15-EvaluationII Flashcards
What is the generalised error formula? Split into major error components
Error = model bias ^2 + model variance ^2 + irreducible error
What is model bias?
Model bias refers to the presence of systematic errors in a model that can cause it to consistently make incorrect predictions
What is model variance?
Model variance refers to the amount that the estimate of a target function will change if different training data was used
Does model bias lead to underfitting or overfitting?
Underfitting
Does model variance lead to underfitting or overfitting?
Overfitting
What is the bias-variance trade-off?
As model complexity rises, bias decreases, variances increase inversely
What is a learning curve?
Plot of learning performance over increasing size of training dataset. x-axis number of training instances. y-axis is metric (error, accuracy)

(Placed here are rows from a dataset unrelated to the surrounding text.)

Calculated properties

RPBE on r2SCAN+rVV10 geometries predicts that one Sn atom on free-standing monolayer 1H-MoTe2 with O in place of one Te of the upper face (remark: the same calculation in r2SCAN+rVV10 missed its lab check) has a binding energy (at its deepest site, against the free atom, positive if bound) of 0.72 eV, an energy relative to the free atom (at the transition state for passing through) of 1.06 eV, an energy relative to an adatom on the pristine sheet (at its deepest site) of -0.02 eV and an energy relative to an adatom on the pristine sheet (at the transition state for passing through) of 1.75 eV.

PBEsol ΔSCF on r2SCAN+rVV10 geometries gives a Hf atom (bonded to 4 N, and to 2 O of the surface) of intact adsorbed Hf(NMe2)4 on half-monolayer (2×1) phase of O in triply coordinated sites on Mo(110) (adsorption density 0.89 nm⁻²) (remark: not checked against measurements; partly dissociated, with a bond stretched by over 18%; at best metastable, as a reacted form is lower; less sure for a transition metal in a compound) a core-level Hf 4f7/2 binding-energy shift (relative to Hf bonded to 4 N in gaseous Hf(NMe2)4, after adding the adsorbate-free surface's work function) of 0.81 eV.

ωB97M-V//ωB97X-D3(BJ) predicts that the gas-phase dissociation SnMe3(OiPr)⁻ → SnMe2(OiPr)⁻ + CH3 (remark: not checked against measurements; the ion is at best metastable) has a dissociation energy at 0 K of 0.64 eV.

r²SCAN gives an O atom (bonded to 2 In and 2 Zn at 1.96 to 2.51 Å) in a-InGaZnO (In:Ga:Zn = 2:1:3) (defect-free quenched configuration #2) (remark: such values missed their lab check; a learned potential made the glass; the sign means little, as η is near 1) a quadrupole coupling C_Q of ¹⁷O of 3.10 MHz and a field-gradient asymmetry η of 0.99.

LC-ωPBE-D3(BJ)/SMD//B3LYP-D4 with no outer waters predicts that the aqueous conversion of [Fe(NO3)2(H2O)4]⁺ (octahedral, sextet, ligand bound by 2 O) to [Fe(NO3)2(H2O)4]⁺ (dodecahedral, sextet, ligand bound by 4 O) (ligand, in any protonation state: nitrate) (remark: not checked against measurements) has a standard Gibbs energy change at 25 °C of 9.4 kJ/mol.

RPBE//rev-vdW-DF2 predicts that CO2 adsorbed on Si-terminated hexagonal MoSi2(10-11) (remark: the same calculation in rev-vdW-DF2 missed its lab check) has an adsorption energy (negative if bound) of 0.27 eV and a formation energy (against H2O(g), CH4(g) and H2(g)) of 2.29 eV.

ωB97X-D3(BJ) gives gaseous TaCl4(OiPr)⁻ (doublet, anion of: tetrachloro(isopropoxo)tantalum) a Hirshfeld charge on the Ta atom of 0.48 e, a least positive Hirshfeld charge on one Cl atom of -0.36 e, a most positive Hirshfeld charge on one Cl atom of -0.29 e, a Hirshfeld charge on the isopropoxo ligand of -0.20 e, a Hirshfeld spin population on the Ta atom of 0.78 and a lowest Hirshfeld spin population on one Cl atom of 0.05.

r2SCAN+rVV10 gives O-deficient, Er-doped monoclinic HfO2 (P21/c), 6.25% of cation sites holding Er and 1.56% of O sites empty for charge neutrality (cell and ions relaxed to zero stress, single Hf30Er2O63 SQS cell) (remark: not checked against measurements) a mean optical permittivity of 4.51.

harmonic transition-state theory on rev-vdW-DF2 gives the elementary step SiClN(CH3)2* → SiN(CH3)2* + Cl* on the Si-terminated (011) surface of MnP-type RhSi (axes b < a < c) (remark: this method missed its lab check on barriers; no saddle, as the path falls straight to the products) a log10 of the forward rate constant in s⁻¹ (200 °C) of 9.4, a log10 of the forward rate constant in s⁻¹ (300 °C) of 10.2, a log10 of the forward rate constant in s⁻¹ (400 °C) of 10.7 and a log10 of the backward rate constant in s⁻¹ (300 °C, per site at unit coverages) of 12.5.

HSE06 on r2SCAN geometries gives an O atom (bonded to 1 In and 3 Zn; 3.51 Å from the defect) (the lower in coupling of 2 such) at an O vacancy (charge +2; the missing O was bonded to 2 In and 2 Zn; nearest metals Zn at 1.8 Å, Zn at 2.4 Å, In at 2.6 Å, Zn at 2.6 Å and In at 2.7 Å) in amorphous indium-zinc oxide (1:3 In:Zn) (remark: such values missed their lab check; a learned potential made the glass) a quadrupole coupling C_Q of ¹⁷O of -2.54 MHz.

rev-vdW-DF2 predicts that a 3-atom Pd cluster on monolayer WSe2 (unreacted with the surface) (remark: the same calculation in r2SCAN+rVV10 missed its lab check) has an energy of the heaped or upright form less the flat-lying form of 0.82 eV.

HSE06 ΔSCF gives a C atom (bonded to 1 H at 1.09 Å and 3 Si at 1.86 Å; 0.8 Å into the 4H-SiC from the interface at the C face (000-1) of 4H-SiC) in a stack of SiO2 on the polar faces of 4H-SiC (remark: atoms' shifts narrowly missed their lab check; one small model of the interface) a core-level C 1s binding-energy shift (relative to the mean line inside the 4H-SiC) of 0.17 eV.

How should underfitting be addressed?
Use more complex model
Add features
Boosting
How should overfitting be addressed?
Add more training data
Reduce features
Reduce model complexity
Bagging
How do we control for bias and variance?
Change holdout partition size. More training data is more evaluation variance. Less training data is less variance.
Use cross-validation: Less variance
Stratification: Less bias
Leave one out cross validation: No sampling bias, lowest bias, variance in general
What is evaluation bias?
Evaluation bias refers to the systematic error in the evaluation of a model that results in consistently overestimating or underestimating the true performance of the model.